The above clearly shows that resident director and company secretary are two of the most important appointments that a newly-incorporated company makes in Singapore. These two appointees often work hand-in-hand on various matters pertaining to the company, ensuring all statutory compliances and take the company on a solid growth path.
Hence, it is generally advisable that foreign companies opt for a professional corporate secretarial firm to perform the role of company secretary from them in Singapore. Later, you can ask for referrals from the same secretarial firm for experienced resident directors with whom they work closely with. This will ensure speedy decisions and timely execution on all company matters.
Some firms in Singapore do provide both the services (resident nominee director and company secretary) as a package. Engaging them is even a better idea.

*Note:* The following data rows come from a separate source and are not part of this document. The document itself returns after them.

Simulation summary

Formula & Symmetry & System & Theory & Remark & Result \\
\hline
orthorhombic Ga₂Zn₃Ge₃N₈ & Cmm2 & - & SG4 & - & density of states N(E) averaged over approximately EF ± 0.4 eV 0.042 states/eV per atom \\
Ti3FeAl3Si2 & P-62m & V substituting for Ti, 11.1% V & MS0 & - & density of states N(E) averaged over approximately EF ± 0.4 eV 0.682 states/eV per atom \\
Nb3Zn & Pm-3n & neutral Zn vacancy, 32-atom cell & r²SCAN+SOC & - & density of states N(E) averaged over approximately EF ± 0.4 eV 1.191 states/eV per atom \\
cubic GaAgScLa & F4̄3m & - & vdW-DF2 & - & density of states N(E) averaged over approximately EF ± 0.4 eV 1.001 states/eV per atom \\
trigonal InRhLa & P31m & - & hybrid DFT (HSE06) & - & density of states N(E) averaged over approximately EF ± 0.4 eV 0.604 states/eV per atom \\
orthorhombic Pd₆CrMg & Pmmm & - & DFT (r2SCAN) & - & density of states N(E) averaged over approximately EF ± 0.4 eV 0.911 states/eV per atom; maximum local spin moment 3.480 Bohr magnetons \\
monoclinic WOBr₂I₂ & C2/m & S_Br, 16.7% S & optB86b-vdW & - & density of states N(E) averaged over approximately EF ± 0.4 eV 0.457 states/eV per atom \\
tetragonal SnPt₆Nb & P4/mmm & neutral V_Pt (next to 4 Nb and 8 Pt), 32-atom cell & DFT (PBEsol) & - & density of states N(E) averaged over approximately EF ± 0.4 eV 0.573 states/eV per atom \\
Ni2GaO4 & I41/amd & Cu substituting for Ni, 1 in 8 & AM05 & doubtful & density of states N(E) averaged over approximately EF ± 0.4 eV 0.558 states/eV per atom; spin polarization near the Fermi level 61.80 %; total spin moment ms of the cell 9.016 Bohr magnetons; maximum local spin moment 1.149 Bohr magnetons \\
TiRuSi & Pnma & - & DFT (PBEsol) & doubtful: the average over energy may be far from the value at the Fermi level itself, and can even change the other way & density of states N(E) averaged over approximately EF ± 0.4 eV 0.597 states/eV per atom \\
NbS & P3m1 & - & WC & - & density of states N(E) averaged over approximately EF ± 0.4 eV 0.577 states/eV per atom \\
MgGd3O & R-3m & Zn substituting for Mg, 1 in 6 & DFT (PBEsol) & - & density of states N(E) averaged over approximately EF ± 0.4 eV 1.182 states/eV per atom; spin polarization near the Fermi level -0.53 %; total spin moment ms of the cell 0.116 Bohr magnetons; maximum local spin moment 6.969 Bohr magnetons \\
Ta3NbRu12 & Im-3m & - & DFT (r2SCAN) & - & density of states N(E) averaged over approximately EF ± 0.4 eV 1.056 states/eV per atom; mixing energy relative to NbRu₃ and TaRu₃ in the Pm3̄m structure -0.488 meV per atom \\
hexagonal W₃TaS₂Se₆ & P6̄m2 & neutral S_Se (site 2 of 3), 48-atom cell & DFT (r2SCAN) & - & density of states N(E) averaged over approximately EF ± 0.4 eV 0.171 states/eV per atom \\
tetragonal Ir₂CaGe₂ & I4/mmm & - & mBEEF & - & density of states N(E) averaged over approximately EF ± 0.4 eV 0.281 states/eV per atom \\
Sr2Au3Ga & Pmm2 & neutral Au-on-Ga antisite, 24-atom cell & rev-vdW-DF2 & - & density of states N(E) averaged over approximately EF ± 0.4 eV 0.490 states/eV per atom \\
First-principles data

Ni in an interstitial position in CoB (space group Pnma) was studied in DFT-r2SCAN, where its change of the cell's net moment with one Ni atom added equals 1.22 μB.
Simulation summary

Within r2SCAN, Mn₂Co₂GeSi (Pmc2₁) is found to have a max. atomic moment of 3.50 Bohr magnetons, a net magnetization of 1.24 T, an absolute spin polarisation at the Fermi level of 70 % and an energy gain of the FM state over the most stable alternative spin configuration of 24 meV per magnetic atom.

LAK run on K2Na2Cd4Bi3As (I4mm) (remark: doubtful: it includes the strain energy of another functional's geometry) finished: ΔH_mix relative to KNaCd2Bi2 (P4mm) and KNaCd2As2 (P4mm) = 18.18 meV per atom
Crystal & Space group & Case & Functional & Result \\
\hline
double perovskite Ca₃TeO₆ & - & (101̄) face & r2SCAN & specific surface energy 1.41 J m⁻² \\
ScCoSb & F4̄3m & - & r²SCAN, from the Fermi surface & average unscreened plasma frequency 3.05 eV \\
AgMgZnAlO₄ & Pc & - & HSE06 & calculated minimum vertical gap between the valence and conduction bands 2.86 eV; calculated band gap with SOC 2.56 eV \\
Mg₁₈Ni₈ZnGaSb₈Te₁₂ & Pm & - & r2SCAN & mean atomic volume 22.3 Å³/atom \\
Zn₃Ge₅Re₄O₆N₁₀ & R3m & - & r2SCAN & ε_∞ (r2SCAN) 7.16 \\
K₂SbAsF₁₀ & P1̄ & - & r²SCAN+rVV10 & magnetic moment 0.00 μB/atom \\
Ti₈N₅ & Pmm2 & no spin & r2SCAN & mean atomic volume 11.6 Å³/atom \\
Sc₃Zr₂Ge₄Te & Pmmn & - & a learned potential, on a structure that the potential relaxed and DFT didn't & V_MLIP (MLIP-relaxed geometry, not DFT-relaxed) 19.80 Å³/atom; formation energy from a machine-learning potential on its own relaxed structure without DFT relaxation -0.940 eV atom⁻¹; machine-learned force field energy above the hull of competing phases (MLFF-optimised geometry, not optimised by DFT) 36 meV atom⁻¹ \\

Responsibility for Statutory Compliance in Singapore – Company Secretaries are in it too!
ACRA states, “Although the ultimate responsibility for complying with legal obligations lies with the company directors, the company secretary may also be held liable for the company’s failure to comply with the law in certain situations.” This is so because the Singapore Companies Act clearly recognises the dependence of company directors on the company secretary for guidance on statutory compliance issues.
Thus, a competent company secretary cannot ignore any instance of non-compliance and should bring it to the attention of company directors immediately. Otherwise, ACRA may held him or her responsible for the breach.
Summons/Warrants against directors
An error or default on the company secretary’s part may lead to substantial statutory fines for the company, as well as criminal liabilities for the company directors in some cases. Government authorities such as IRAS and ACRA may issue summons (or even a warrant of arrest if summons are not responded) against company directors if a company fails to comply with regulations.